When the rodeo career didn't pan out, he put his energies into music, forming a family band at the age of 15. He wound up marrying the piano player, Martha Ohlson, and in 1955 the couple gave birth to Damron's daughter, Barbara Jean.
After the birth of his daughter, Dick decided to get a 'real job,' and took a very dangerous job as an oil field roughneck for a while. After nearly getting killed and suffering long hours for little pay, he moved the family back to a trailer on the Damron family farm and focused his energies again on music.
When he and his wife Martha were able to assemble enough musicians to get a band together again, they began a popular radio show on CKRD in Red Deer, using the name 'The Musical Round-Up Gang' at first, as they were part of a popular local disc-jockey show called the 'Musical Round-Up.' Later, he would use the name 'Dick Damron and the CKRD Nite-Riders.' The radio show enabled them to get bookings all around the area, and for the next few years, he learned the ropes from the musical school of hard knocks.
As he wrote in his autobiography 'The Legend And The Legacy,' "Somewhere between 1956 and 1964, we made a long, slow transition from being an old-time dance band playing waltzes, polkas and square dances to playing Fifties rock 'n' roll."
As many young musicians discovered around the same time, the music that Elvis Presley ushered in to the public consciousness brought about more money, acclaim, and women, so it was a no-brainer for Damron to make the switch to rock 'n' roll and rockabilly.

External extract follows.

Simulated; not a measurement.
{"formula": "HfS2", "space_group": "R-3m", "property": "large polarons", "method": {"name": "r²SCAN+rVV10, by Fröhlich's model and Feynman's solution of it, from the band masses, the Born charges and the vibrations at Γ, with the response to a field in r²SCAN", "program": "dft", "known_error": "In our tests on six simple semiconductors and halides, the electrons' coupling lay within 20% of the value that follows from measurements in five (listed by Devreese, arXiv:cond-mat/0004497) and was half of it in CuCl (whose measured phonon we took from memory), and holes, edges of d or f bands and compounds of Pb, Bi or Po weren't tested."}, "notes": ["Spin–orbit coupling is left out. Where the edge is made of the p, d or f levels of Hf, it can change a mass severalfold, and the other values change with the mass.", "Masses are in electron masses, at the polar phonons' energy from each band edge, and α is the Fröhlich coupling. The model leaves out short-range forces, which can trap a carrier whatever its α.", "Here k is in the reciprocal vectors of the cell that is given.", "The remaining notes are on the crystal's structure and ground state.", "The gap in r²SCAN+rVV10 is typically 20 to 30% too narrow, by our tests."], "caution": "Some of these results are doubtful; see the notes after them.", "structure": {"cell": {"a": 3.633, "c": 18.021}, "sites": [["Hf", "3a", 0, 0, 0], ["S", "6c", 0, 0, 0.2536]], "relaxed_in": "r²SCAN+rVV10", "starting_structure": "a calculated one from the Alexandria database"}, "values": {"electron_frohlich_coupling": 1.4, "electron_polaron_binding_meV": 50, "electron_polaron_mass_m_e": 0.66, "hole_frohlich_coupling": 1.78, "hole_polaron_binding_meV": 67, "hole_polaron_mass_m_e": 1.2, "mean_longitudinal_polar_phonon_meV": 36}, "ground_state": {"method": "r²SCAN+rVV10", "program": "dft", "energy_above_hull_meV_per_atom": 7, "magnetic_order": "none"}, "notes_on_the_results": {"notes": ["ε∞ is 7.24 and ε₀ is 25.2, and 1/ε∞ − 1/ε₀, as a mean over directions, is 0.0932. The longitudinal polar modes that screen most lie between 29 and 40 meV.", "Electrons, at the zone-boundary point k = (0, 0.5, 1): the conductivity mass is 0.48, and α uses ⟨√m⟩² = 0.58. Summed over the polar modes, α is 1.40, and with a mean phonon of 35 meV the length √(ħ/2mω) is 13.6 Å. The polaron is bound by 50.5 meV, and its mass is 0.66. With the band's anisotropy, the coupling is taken to add to the polaron's mass as α = 1.73 would in a round band. By direction and band, the masses run from about 0.25 to 2.6 or more, so one mass stands for them only roughly.", "Holes, at a point near k = (0.06, 0.06, 0): the conductivity mass is 0.79, and α uses ⟨√m⟩² = 0.99. Summed over the polar modes, α is 1.78, and with a mean phonon of 36 meV the length √(ħ/2mω) is 10.3 Å. The polaron is bound by 66.7 meV, and its mass is 1.2. With the band's anisotropy, the coupling is taken to add to the polaron's mass as α = 2.34 would in a round band. By direction and band, the masses run from about 0.39 to 4.1 or more, so one mass stands for them only roughly.", "With so narrow a calculated gap, ε∞ and a light band's mass can be far off, and the polarons' values with them.", "The remaining notes are on the crystal's structure and ground state.", "The crystal lies 7 meV per atom above another structure of this formula, in space group P-3m1."]}, "run_times": {"this_property": ["r²SCAN+rVV10 finite-difference Γ-point phonons with their ground state (3 atoms, 242 k-points): 16 s on 4 vCPUs (AMD EPYC).", "r²SCAN DFPT permittivity and Born charges with their ground state (3 atoms, 242 k-points, further k-points of its own for the field's response): 16 s on 4 vCPUs (AMD EPYC).", "r²SCAN+rVV10 single point with band energies, 3 runs (3 atoms, 196 k-points): from 4 s (bands at 1 k-point) to 6 s (bands at 197 k-points) on 4 vCPUs (AMD EPYC), summing to 15 s.", "Together these used 3.1 vCPU-minutes."]}}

Unusually, though, he claims it wasn't Elvis so much as it was Carl Perkins that influenced him the most.
In 1959, Damron got the urge to record, and used the tiny studio at CKRD (where his band did their live radio show) to record two numbers, Gonna Have A Party and Rockin' Baby. He and his band subsequently released the two songs on their own Laurel label, named after his brother Howard's then-girlfriend. After they received the records, he and his brothers discovered that in the movie 'Jailhouse Rock' Elvis' character recorded on the ficticious 'Laurel' label. Despite their worries that Elvis' lawyers might sue them, the group never had any legal troubles.
The 45 was pressed by King Plastics in Ohio, a giant operation in Cincinnati that ran their own label, recording studio and record pressing plant, the latter of which catered to custom pressings like Damron's.